*** Opening of TEXT ***
Image courtesy of Pixabay

Researchers asked 1,787 American adults between the ages of 19 and 32 how often they used 11 different social platforms and how socially isolated they felt. Those who spent more than two hours a day on social media were twice as likely to report feeling isolated than people who spent 30 minutes or less on social sites per day. Even more striking, people with the most frequent social site visits (58 or more a week) were more than three times as likely to feel isolated than those who logged fewer than 9 weekly visits, according to NPR.

Study co-author Brian Primack, director of the Center for Research on Media, Technology and Health at the University of Pittsburgh, told NPR that the findings took him by surprise. “It’s social media, so aren’t people going to be socially connected?” he said. But as we’ve written, our relationship with social media isn’t so simple, and it’s not always healthy.

It’s important to note that this study proved correlation not causation, meaning the researchers can’t say for sure that constantly using social media makes people feel lonely. It could be that lacking social connections makes people more likely to head online in the first place, or some unknown factor could be at play. FOMO could also work against you here — you go online to feel connected only to see the connections other people seem to be creating without you. Plus, the fact that we tend to present the rose-colored-glasses view of our lives (travel with family, meals with friends) rather than reality (late nights alone at the office, first dates that don’t go anywhere) doesn’t help.

This doesn’t mean you should delete your social accounts immediately, but it is a wake-up call. Connections with people you interact with in real life can’t be easily replaced by DMs and likes. If you really want to forge meaningful relationships, try getting offline more often to do it.
*** Close of TEXT ***
• **ASSIGNMENT**:
Answer these questions using the text on social media and isolation.
(a) How many American adults did the researchers ask?
(b) Which center does Brian Primack direct?
(c) What does the text say can't be easily replaced by DMs and likes?
*** Opening of DATA RECORDS ***
{"compound": "A15 trivanadium silicide", "system": "at 9 GPa", "method": "PBEsol", "D(E) averaged from about 0.2 eV below to about 0.2 eV above E_F [states/eV per atom]": 1.445}
{"compound": "K3NaI4", "space_group": "Pm-3m", "method": "r²SCAN", "orientationally averaged effective hole mass (harmonic average) [m0]": 0.974}
{"compound": "hcp cadmium metal", "method": "PBEsol", "remark": "without LO-TO splitting", "highest-frequency Γ mode without LO–TO splitting [cm⁻¹]": 93}
{"compound": "In₂AlP₃", "space_group": "P3m1, No. 156", "method": "PBEsol", "ρ [g cm⁻³]": 4.088, "nearest-neighbor distance averaged over all atoms [Å]": 2.450, "cell length a [Å]": 4.059, "c-axis length [Å]": 9.951, "mean P-site bond distance (CN = 4) [Å]": 2.488}
{"compound": "rock-salt yttrium monoselenide", "method": "LDA", "D(E) averaged from about 0.2 eV below to about 0.2 eV above E_F [states/eV per atom]": 0.469, "mean Fermi speed [10⁵ m/s]": 8.907, "G_Hill [GPa]": 39.00, "modulus of elasticity (Hill average) [GPa]": 102.8, "single-crystal elastic constant C11 [GPa]": 239.0, "single-crystal elastic constant C12 [GPa]": 21.44}
{"compound": "δ-titanium dihydride", "method": "PBE", "D(E) averaged from about 0.2 eV below to about 0.2 eV above E_F [states/eV per atom]": 0.587, "mean Fermi speed [10⁵ m/s]": 1.890, "ħω_p (directional average) [eV]": 2.881, "orientation-averaged ρλ product [10⁻¹⁶ Ω m²]": 10.78}
{"compound": "rock-salt rubidium hydride", "method": "PBEsol", "average volume per atom [Å3/atom]": 26.0, "measured": "volume = 27.35 Å³/atom (298 K, diffraction)"}
{"compound": "aluminum arsenide", "method": "PBEsol", "Poisson's ratio (Hill)": 0.267, "Vickers hardness H_V from an empirical formula [GPa]": 6.003, "aggregate compressional wave velocity V_P [km/s]": 5.809, "isotropic aggregate V_S [km/s]": 3.275, "Debye temperature Θ_D from the average sound velocity [K]": 382.4, "measured": "Poisson's ratio = 0.3 (zincblende), microindentation hardness = 500 kgf/mm² (sphalerite, 50 g load), longitudinal speed of sound = 5.7 km/s (approximate, derived from GaAs/AlAs superlattice line frequencies with elastic model, along growth axis, Raman folded acoustic phonons), Debye temperature = 416 K (single crystal)"}
{"compound": "c-boron arsenide", "system": "-1.5% uniaxial strain along [110]", "method": "PBEsol", "remark": "without LO-TO splitting", "highest-frequency Γ mode without LO–TO splitting [cm⁻¹]": 705, "measured": "unstrained BAs (zinc blende, F-43m): highest zone-centre phonon = 697.7 cm⁻¹ (single crystal, Raman spectroscopy)"}
{"compound": "BaSrMg₄Sb₄", "space_group": "C2/m, No. 12", "method": "PBEsol", "average volume per atom [Å3/atom]": 30.7}
{"compound": "B1 titanium monocarbide", "system": "-1.5% uniaxial strain along [111], other dimensions held", "method": "r²SCAN", "ρλ along the c-axis [10⁻¹⁶ Ω m²]": 20.99, "E(ε) − E(0) [meV per atom]": 3.608, "longitudinal stress in uniaxial tension (+) or compression (−) [GPa]": -7.740}
{"compound": "mixed-valence perovskite CsAuBr₃", "method": "PBEsol", "bulk modulus [GPa]": 17}
{"compound": "L12 YPd3", "space_group": "Pm-3m", "method": "PBEsol", "D(E) averaged from about 0.2 eV below to about 0.2 eV above E_F [states/eV per atom]": 0.585, "mean Fermi speed [10⁵ m/s]": 4.062, "G_Hill [GPa]": 61.86, "modulus of elasticity (Hill average) [GPa]": 162.7, "single-crystal elastic constant C11 [GPa]": 202.9, "single-crystal elastic constant C12 [GPa]": 118.3}
{"compound": "AlB₂P₂As", "space_group": "I4̄m2, No. 119", "system": "+1.5% uniaxial strain along [001], other dimensions held", "method": "LDA", "theoretical energy gap [eV]": 0.45}
{"compound": "WC-type molybdenum monocarbide", "system": "+1.5% uniaxial strain along [11-20]", "method": "r²SCAN", "electron-phonon coupling strength λ": 0.185, "mean free path l_e of conduction electrons at 300 K [nm]": 21.77, "measured": "unstrained MoC (phase not stated): electron–phonon coupling constant = 0.67"}
{"compound": "HgCdS2", "space_group": "P3m1", "method": "PBE+D4", "theoretical E_g^dir [eV]": 0.246}
{"compound": "MgCdSe₂", "space_group": "P3m1, No. 156", "method": "PBE", "theoretical E_g^dir [eV]": 1.418}
{"compound": "CsCl-type RuSi", "space_group": "Pm-3m", "method": "PET-OMat-S (machine-learned potential)", "remark": "without LO-TO splitting", "highest-frequency Γ mode without LO–TO splitting [cm⁻¹]": 230}
{"compound": "zinc-blende ZnS", "space_group": "F4̄3m, No. 216", "method": "PBEsol", "cell length a [Å]": 5.356, "ρ [g cm⁻³]": 4.213, "nearest-neighbor distance averaged over all atoms [Å]": 2.319, "shortest interatomic distance involving Zn [Å]": 2.319, "measured": "a = 5.41 Å (cubic, 300 K), density = 4.09 g/cm³ (sphalerite)"}
{"compound": "ScInGaN₃", "space_group": "P3m1, No. 156", "method": "PET-MAD-S 1.6 (machine-learned potential)", "single-crystal elastic constant C44 [GPa]": 96.32, "Poisson's ratio (Hill)": 0.294, "aggregate compressional wave velocity V_P [km/s]": 7.207, "isotropic aggregate V_S [km/s]": 3.891, "Debye temperature Θ_D from the average sound velocity [K]": 580.6}
{"compound": "HfZr2N3", "space_group": "P-3m1", "method": "PET-OMat-S (machine-learned potential)", "G_Hill [GPa]": 131.8, "modulus of elasticity (Hill average) [GPa]": 334.2, "single-crystal elastic constant C11 [GPa]": 407.5, "single-crystal elastic constant C12 [GPa]": 143.9, "single-crystal elastic constant C13 [GPa]": 172.0, "single-crystal elastic constant C33 [GPa]": 372.3}
{"compound": "In₄P₃As", "space_group": "P4̄m2, No. 115", "method": "PBEsol", "average volume per atom [Å3/atom]": 26.1}
{"compound": "InAl2P2As", "space_group": "P3m1", "method": "PET-OMat-S (machine-learned potential)", "single-crystal elastic constant C44 [GPa]": 33.63, "Poisson's ratio (Hill)": 0.268, "Vickers hardness H_V from an empirical formula [GPa]": 5.683, "aggregate compressional wave velocity V_P [km/s]": 5.745, "isotropic aggregate V_S [km/s]": 3.234, "Debye temperature Θ_D from the average sound velocity [K]": 373.9}
{"compound": "TiNb₂N₃", "space_group": "P6̄m2, No. 187", "method": "PBEsol", "theoretical energy gap [eV]": 0.00}
{"compound": "diamond cubic Si", "space_group": "Fd-3m", "method": "SCC-DFTB (tight binding)", "average volume per atom [Å3/atom]": 20.3, "measured": "volume = 20.02 Å³/atom (diffraction)"}
{"compound": "InAlN₂", "space_group": "Pmc2₁, No. 26", "system": "on the lattice of GaAlN2", "method": "LDA", "conduction-band effective mass [m0]": 0.26}
{"compound": "tetragonal PTO", "system": "at 10 GPa", "method": "LDA", "average volume per atom [Å3/atom]": 11.4, "measured": "PbTiO3 (P4mm) at ambient pressure: volume = 12.66 Å³/atom (90 K, diffraction)"}
{"compound": "chalcopyrite copper gallium telluride", "method": "LDA", "average volume per atom [Å3/atom]": 26.7}
{"compound": "perovskite KTO", "method": "HSE06@PBE", "theoretical energy gap [eV]": 3.91, "measured": "band gap = 3.5 eV (powder, diffuse reflectance)"}
{"compound": "MgAgAs-type LuNiSb", "method": "PET-OMAD-S (machine-learned potential)", "G_Hill [GPa]": 54.23, "modulus of elasticity (Hill average) [GPa]": 139.2, "single-crystal elastic constant C11 [GPa]": 205.4, "single-crystal elastic constant C12 [GPa]": 57.98, "single-crystal elastic constant C44 [GPa]": 44.07, "Poisson's ratio (Hill)": 0.283}
{"compound": "aluminum", "method": "PBEsol", "bulk modulus [GPa]": 83, "measured": "bulk modulus = 76 GPa (fcc, 298 K, from elastic constants)"}
{"compound": "ScInAlN₃", "space_group": "P3m1, No. 156", "system": "+1% uniaxial strain along [0001]", "method": "PBEsol", "remark": "without LO-TO splitting", "highest-frequency Γ mode without LO–TO splitting [cm⁻¹]": 658}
*** Close of DATA RECORDS ***
• **OUTPUT OF THE TASK**:
(a) 1,787.
(b) The Center for Research on Media, Technology and Health at the University of Pittsburgh.
(c) Connections with people you interact with in real life.